Characterizing Directed and Undirected Networks via Multidimensional Walks with Jumps

Estimating distributions of node characteristics (labels) such as number of connections or citizenship of users in a social network via edge and node sampling is a vital part of the study of complex networks. Due to its low cost, sampling via a random walk (RW) has been proposed as an attractive solution to this task. Most RW methods assume either that the network is undirected or that walkers can traverse edges regardless of their direction. Some RW methods have been designed for directed networks where edges coming into a node are not directly observable. In this work, we propose Directed Unbiased Frontier Sampling (DUFS), a sampling method based on a large number of coordinated walkers, each starting from a node chosen uniformly at random. It applies to directed networks with invisible incoming edges because it constructs, in real time, an undirected graph consistent with the walkers trajectories, and its use of random jumps to prevent walkers from being trapped. DUFS generalizes previous RW methods and is suited for undirected networks and to directed networks regardless of in-edge visibility.
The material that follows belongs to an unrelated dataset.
0.3333, 0.6667, 0.3865], ["Ga", 0.3333, 0.1667, 0.3865], ["Ga", 0.5, 0.5, 0.3865], ["Ga", 0.6667, 0.8333, 0.3865], ["Ga", 0.5, 0.0, 0.3865], ["Ga", 0.6667, 0.3333, 0.3865], ["Ga", 0.8333, 0.6667, 0.3865], ["Ga", 0.8333, 0.1667, 0.3865], ["N", 0.1667, 0.6667, 0.3725], ["N", 0.3333, 1.0, 0.3725], ["N", 0.1667, 0.1667, 0.3725], ["N", 0.3333, 0.5, 0.3725], ["N", 0.5, 0.8333, 0.3725], ["N", 0.5, 0.3333, 0.3725], ["N", 0.6667, 0.6667, 0.3725], ["N", 0.8333, 1.0, 0.3725], ["N", 0.6667, 0.1667, 0.3725], ["N", 0.8333, 0.5, 0.3725], ["N", 0.0, 0.8333, 0.3725], ["N", 1.0, 0.3333, 0.3725], ["H", 0.3333, 1.0, 0.3501], ["H", 0.1667, 0.1667, 0.3501], ["H", 0.3333, 0.5, 0.3501], ["H", 0.5, 0.8333, 0.3501], ["H", 0.6667, 0.6667, 0.3501], ["H", 0.6667, 0.1667, 0.3501], ["H", 0.8333, 0.5, 0.3501], ["H", 0.0, 0.8333, 0.3501], ["H", 1.0, 0.3333, 0.3501], ["Ga", 0.9981, 0.4926, 0.9997], ["Ga", 0.1728, 0.8354, 0.9965], ["Ga", 0.0045, 0.9955, 0.9982], ["Ga", 0.1751, 0.3334, 0.9969], ["Ga", 0.3367, 0.6638, 0.9985], ["Ga", 0.3391, 0.1673, 0.0009], ["Ga", 0.5014, 0.5002, 0.0023], ["Ga", 0.6723, 0.8289, 0.0004], ["Ga", 0.5053, 0.9957, 0.9997], ["Ga", 0.6652, 0.3284, 0.0026], ["Ga", 0.8373, 0.6563, 0.0016], ["Ga", 0.8378, 0.1659, 0.0007], ["N", 0.168, 0.6657, 0.0111], ["N", 0.3382, 0.9979, 0.0131], ["N", 0.1702, 0.166, 0.0129], ["N", 0.3327, 0.4996, 0.0142], ["N", 0.5023, 0.8282, 0.014], ["N", 0.5003, 0.3321, 0.0157], ["N", 0.6726, 0.6629, 0.0148], ["N", 0.8402, 0.0004, 0.0142], ["N", 0.6685, 0.1621, 0.0143], ["N", 0.8345, 0.4924, 0.0157], ["N", 0.0049, 0.8268, 0.0137], ["N", 0.0072, 0.3305, 0.0132], ["Ga", 0.1669, 0.6673, 0.0554], ["Ga", 0.3337, 0.9993, 0.0562], ["Ga", 0.1665, 0.1671, 0.0559], ["Ga", 0.332, 0.4998, 0.0566], ["Ga", 0.5001, 0.8323, 0.0565], ["Ga", 0.4995, 0.3331, 0.0576], ["Ga", 0.6677, 0.6666, 0.0571], ["Ga", 0.8349, 0.0003, 0.0565], ["Ga", 0.6667, 0.1655, 0.057], ["Ga", 0.8337, 0.4995, 0.0576], ["Ga", 0.0013, 0.8329, 0.0563], ["Ga", 0.0016, 0.3329, 0.0561], ["N", 0.0, 0.5, 0.0708], ["N", 0.1667, 0.8333, 0.0708], ["N", 0.0, 0.0, 0.0708], ["N", 0.1667, 0.3333, 0.0708], ["N", 0.3333, 0.6667, 0.0708], ["N", 0.3333, 0.1667, 0.0708], ["N", 0.5, 0.5, 0.0708], ["N", 0.6667, 0.8333, 0.0708], ["N", 0.5, 0.0, 0.0708], ["N", 0.6667, 0.3333, 0.0708], ["N", 0.8333, 0.6667, 0.0708], ["N", 0.8333, 0.1667, 0.0708], ["Ga", 0.0, 0.5, 0.1136], ["Ga", 0.1667, 0.8333, 0.1136], ["Ga", 0.0, 0.0, 0.1136], ["Ga", 0.1667, 0.3333, 0.1136], ["Ga", 0.3333, 0.6667, 0.1136], ["Ga", 0.3333, 0.1667, 0.1136], ["Ga", 0.5, 0.5, 0.1136], ["Ga", 0.6667, 0.8333, 0.1136], ["Ga", 0.5, 0.0, 0.1136], ["Ga", 0.6667, 0.3333, 0.1136], ["Ga", 0.8333, 0.6667, 0.1136], ["Ga", 0.8333, 0.1667, 0.1136], ["N", 0.1667, 0.6667, 0.1276], ["N", 0.3333, 1.0, 0.1276], ["N", 0.1667, 0.1667, 0.1276], ["N", 0.3333, 0.5, 0.1276], ["N", 0.5, 0.8333, 0.1276], ["N", 0.5, 0.3333, 0.1276], ["N", 0.6667, 0.6667, 0.1276], ["N", 0.8333, 1.0, 0.1276], ["N", 0.6667, 0.1667, 0.1276], ["N", 0.8333, 0.5, 0.1276], ["N", 0.0, 0.8333, 0.1276], ["N", 1.0, 0.3333, 0.1276], ["Ga", 0.1667, 0.6667, 0.1704], ["Ga", 0.3333, 1.0, 0.1704], ["Ga", 0.1667, 0.1667, 0.1704], ["Ga", 0.3333, 0.5, 0.1704], ["Ga", 0.5, 0.8333, 0.1704], ["Ga", 0.5, 0.3333, 0.1704], ["Ga", 0.6667, 0.6667, 0.1704], ["Ga", 0.8333, 1.0, 0.1704], ["Ga", 0.6667, 0.1667, 0.1704], ["Ga", 0.8333, 0.5, 0.1704], ["Ga", 0.0, 0.8333, 0.1704], ["Ga", 1.0, 0.3333, 0.1704], ["N", 0.0, 0.5, 0.1844], ["N", 0.1667, 0.8333, 0.1844], ["N", 0.0, 0.0, 0.1844], ["N", 0.1667, 0.3333, 0.1844], ["N", 0.3333, 0.6667, 0.1844], ["N", 0.3333, 0.1667, 0.1844], ["N", 0.5, 0.5, 0.1844], ["N", 0.6667, 0.8333, 0.1844], ["N", 0.5, 0.0, 0.1844], ["N", 0.6667, 0.3333, 0.1844], ["N", 0.8333, 0.6667, 0.1844], ["N", 0.8333, 0.1667, 0.1844], ["Ga", 0.0, 0.5, 0.2272], ["Ga", 0.1667, 0.8333, 0.2272], ["Ga", 0.0, 0.0, 0.2272], ["Ga", 0.1667, 0.3333, 0.2272], ["Ga", 0.3333, 0.6667, 0.2272], ["Ga", 0.3333, 0.1667, 0.2272], ["Ga", 0.5, 0.5, 0.2272], ["Ga", 0.6667, 0.8333, 0.2272], ["Ga", 0.5, 0.0, 0.2272], ["Ga", 0.6667, 0.3333, 0.2272], ["Ga", 0.8333, 0.6667, 0.2272], ["Ga", 0.8333, 0.1667, 0.2272], ["N", 0.1667, 0.6667, 0.2412], ["N", 0.3333, 1.0, 0.2412], ["N", 0.1667, 0.1667, 0.2412], ["N", 0.3333, 0.5, 0.2412], ["N", 0.5, 0.8333, 0.2412], ["N", 0.5, 0.3333, 0.2412], ["N", 0.6667, 0.6667, 0.2412], ["N", 0.8333, 1.0, 0.2412], ["N", 0.6667, 0.1667, 0.2412], ["N", 0.8333, 0.5, 0.2412], ["N", 0.0, 0.8333, 0.2412], ["N", 1.0, 0.3333, 0.2412], ["H", 0.3333, 1.0, 0.2635], ["H", 0.1667, 0.1667, 0.2635], ["H", 0.3333, 0.5, 0.2635], ["H", 0.5, 0.8333, 0.2635], ["H", 0.6667, 0.6667, 0.2635], ["H", 0.6667, 0.1667, 0.2635], ["H", 0.8333, 0.5, 0.2635], ["H", 0.0, 0.8333, 0.2635], ["H", 1.0, 0.3333, 0.2635], ["Al", 0.2006, 0.0259, 0.9432], ["Al", 0.1717, 0.6822, 0.6705], ["O", 0.7872, 0.775, 0.8996], ["Al", 0.4938, 0.3461, 0.9453], ["Al", 0.3215, 0.903, 0.7204], ["O", 0.2304, 0.4598, 0.9047], ["O", 0.7708, 0.9605, 0.7995], ["O", 0.9427, 0.4465, 0.9616], ["O", 0.878, 0.5308, 0.7034], ["Al", 0.4229, 0.1039, 0.8362], ["N", 0.7038, 0.844, 0.9602], ["Zr", 0.3963, 0.68, 0.7342], ["O", 0.5613, 0.7919, 0.8644], ["N", 0.4863, 0.8962, 0.7123], ["O", 0.0891, 0.6773, 0.8089], ["Al", 0.3376, 0.1778, 0.723], ["Al", 0.9011, 0.7892, 0.8678], ["O", 0.0992, 0.4631, 0.7945], ["Al", 0.1984, 0.4683, 0.8669], ["Al", 0.0269, 0.6113, 0.729], ["Al", 0.7598, 0.785, 0.7409], ["O", 0.9412, 0.4399, 0.7463], ["O", 0.3979, 0.7828, 0.7745], ["O", 0.5321, 0.236, 0.8118], ["O", 0.8569, 0.6029, 0.8703], ["O", 0.3807, 0.3576, 0.9164], ["O", 0.6638, 0.8458, 0.6577], ["N", 0.8495, 0.258, 0.8135], ["O", 0.5376, 0.7131, 0.8051], ["Al", 0.0639, 0.3894, 0.758], ["Al", 0.4883, 0.8356, 0.6742], ["O", 0.9958, 0.8601, 0.8021], ["O", 0.6672, 0.0524, 0.7641], ["Al", 0.5662, 0.6048, 0.7809], ["Al", 0.1459, 0.0427, 0.8735], ["Zr", 0.2796, 0.6441, 0.8089], ["N", 0.7095, 0.6586, 0.7094], ["Al", 0.4513, 0.3292, 0.6657], ["Al", 0.363, 0.5279, 0.9371], ["O", 0.5073, 0.446, 0.7978], ["Al", 0.786, 0.4594, 0.9414], ["O", 0.4561, 0.3457, 0.7046], ["O", 0.2351, 0.8784, 0.9542], ["O", 0.5289, 0.0, 0.6551], ["Al", 0.365, 0.8323, 0.9406], ["O", 0.0137, 0.8236, 0.7003], ["O", 0.0273, 0.2829, 0.7061], ["N", 0.3604, 0.0577, 0.6976], ["Al", 0.7179, 0.5005, 0.844], ["N", 0.4922, 0.5075, 0.6531], ["O", 0.2262, 0.9442, 0.751], ["Al", 0.6311, 0.6664, 0.6736], ["N", 0.332, 0.692, 0.6533], ["O", 0.8057, 0.0195, 0.7072], ["O", 0.8624, 0.3958, 0.9131], ["O", 0.4749, 0.4837, 0.963], ["Al", 0.8832, 0.0815, 0.8907], ["O", 0.0307, 0.5039, 0.6573], ["O", 0.9214, 0.9359, 0.7447], ["Al", 0.3467, 0.5369, 0.6646], ["O", 0.6611, 0.4137, 0.7485], ["Zr", 0.8449, 0.8048, 0.9423], ["N", 0.5499, 0.4901, 0.8564], ["Al", 0.0567, 0.8996, 0.7363], ["Al", 0.6882, 0.9921, 0.9469], ["Al", 0.5432, 0.1347, 0.6816], ["O", 0.8177, 0.1618, 0.9592], ["O", 0.3424, 0.6685, 0.9566], ["O", 0.7217, 0.9739, 0.9098], ["Al", 0.5913, 0.877, 0.7817], ["O", 0.2277, 0.5086, 0.745], ["Al", 0.9893, 0.1229, 0.7261], ["N", 0.2002, 0.709, 0.7109], ["O", 0.5223, 0.9679, 0.959], ["N", 0.1454, 0.099, 0.7164], ["O", 0.8333, 0.1652, 0.8659], ["O", 0.9836, 0.7124, 0.7521], ["O", 0.514, 0.6253, 0.9125], ["O", 0.4666, 0.6533, 0.6926], ["Al", 0.8897, 0.4623, 0.8771], ["O", 0.4813, 0.5404, 0.7475], ["O", 0.6407, 0.3348, 0.9632], ["Al", 0.8622, 0.6712, 0.6905], ["Al", 0.542, 0.649, 0.8425], ["Al", 0.8266, 0.1326, 0.7853], ["Al", 0.545, 0.325, 0.78], ["Al", 0.9752, 0.2738, 0.8431], ["O", 0.4042, 0.1992, 0.7587], ["N", 0.5325, 0.0455, 0.8523], ["O", 0.1513, 0.8182, 0.6534], ["O", 0.1372, 0.2855, 0.853], ["O", 0.7915, 0.671, 0.6554], ["N", 0.2907, 0.1846, 0.6515], ["Al", 0.9354, 0.315, 0.937], ["Al", 0.8319, 0.8435, 0.8066], ["O", 0.1847, 0.3851, 0.6543], ["O", 0.6151, 0.801, 0.7496], ["N", 0.0305, 0.4609, 0.8547], ["N", 0.3367, 0.5358, 0.8379], ["O", 0.8754, 0.1819, 0.6533], ["Al", 0.2698, 0.0664, 0.7828], ["Al", 0.5777, 0.4882, 0.7262], ["O", 0.7645, 0.7442, 0.8388], ["O", 0.7341, 0.3531, 0.8566], ["O", 0.997, 0.2188, 0.9151], ["O", 0.1807, 0.1075, 0.9109], ["Al", 0.6617, 0.0432, 0.7246], ["Al", 0.8317, 0.0147, 0.6695], ["Al", 0.7771, 0.3724, 0.7259], ["O", 0.7526, 0.7041, 0.7771], ["O", 0.3154, 0.1637, 0.8559], ["Al", 0.9452, 0.6899, 0.79], ["O", 0.2893, 0.9766, 0.8126], ["O", 0.8373, 0.6299, 0.9599], ["O", 0.8283, 0.5276, 0.8098], ["Al", 0.6296, 0.792, 0.899], ["O", 0.302, 0.7737, 0.8431], ["O", 0.6412, 0.4492, 0.919], ["Al", 0.5341, 0.4845, 0.8962], ["Al", 0.9588, 0.467, 0.8156], ["Al", 0.7049, 0.1873, 0.8446], ["O", 0.9708, 0.202, 0.7603], ["Al", 0.4509, 0.8725, 0.8674], ["Al", 0.0183, 0.3373, 0.6717], ["Zr", 0.165, 0.0147, 0.6765], ["O", 0.2371, 0.1931, 0.7995], ["O", 0.3508, 0.1747, 0.9597], ["O", 0.9637, 0.0029, 0.8722], ["O", 0.5831, 0.2836, 0.6555], ["Al", 0.1854, 0.2787, 0.9189], ["Zr", 0.3357, 0.3314, 0.8305], ["N", 0.6829, 0.2045, 0.7087], ["N", 0.0265, 0.9628, 0.9587], ["Al", 0.1691, 0.8259, 0.8341], ["N", 0.0939, 0.8636, 0.8651], ["O", 0.1928, 0.3587, 0.9559], ["O", 0.9691, 0.9932, 0.6549], ["O", 0.4096, 0.8385, 0.9048]]}, "definitions": "The barrier for holes is the channel's valence edge less the insulator's, and that for electrons is the insulator's conduction edge less the channel's. By our own rule, the glass's valence edge passes over one filled level for every 20 anions, which in oxides usually puts it 0.2 to 0.7 eV under the highest, and with nitrogen can put it further. Its conduction edge passes over up to as many empty levels that are spread over fewer than ten atoms.", "run_times": ["r²SCAN and HSE06 on the channel's crystal (4 atoms): 11 s on 16 vCPUs (Intel Xeon).", "melt, quench and vibrations of the glass with PET-MAD, 6 runs (123 atoms): 1,452 to 2,868 s each on 4 vCPUs (AMD EPYC, Intel Xeon).", "r²SCAN relaxation of the glass in the DFT code, 6 runs (123 atoms): 143 to 448 s each on 16 vCPUs (AMD EPYC, Intel Xeon).", "levels of the glass in the DFT code, once with HSE06 and twice with dielectric-dependent PBE0, 6 runs (123 atoms): 158 to 233 s each on 16 vCPUs (AMD EPYC, Intel Xeon).", "melt and quench of the insulator on the channel with PET-MAD, 10 runs (306 atoms): 778 to 1,897 s each on 16 vCPUs (AMD EPYC, Intel Xeon).", "r²SCAN relaxation of the stack in the DFT code, 10 runs (396 atoms): 290 to 830 s each on 16 vCPUs (AMD EPYC)."]}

We also propose an improved estimator of node label distribution that combines information from initial walker locations with subsequent RW observations. We evaluate DUFS, compare it to other RW methods, investigate the impact of its parameters on estimation accuracy and provide practical guidelines for choosing them. In estimating out-degree distributions, DUFS yields significantly better estimates of the head of the distribution than other methods, while matching or exceeding estimation accuracy of the tail. Last, we show that DUFS outperforms uniform sampling when estimating distributions of node labels of the top 10% largest degree nodes, even when sampling a node uniformly has the same cost as RW steps.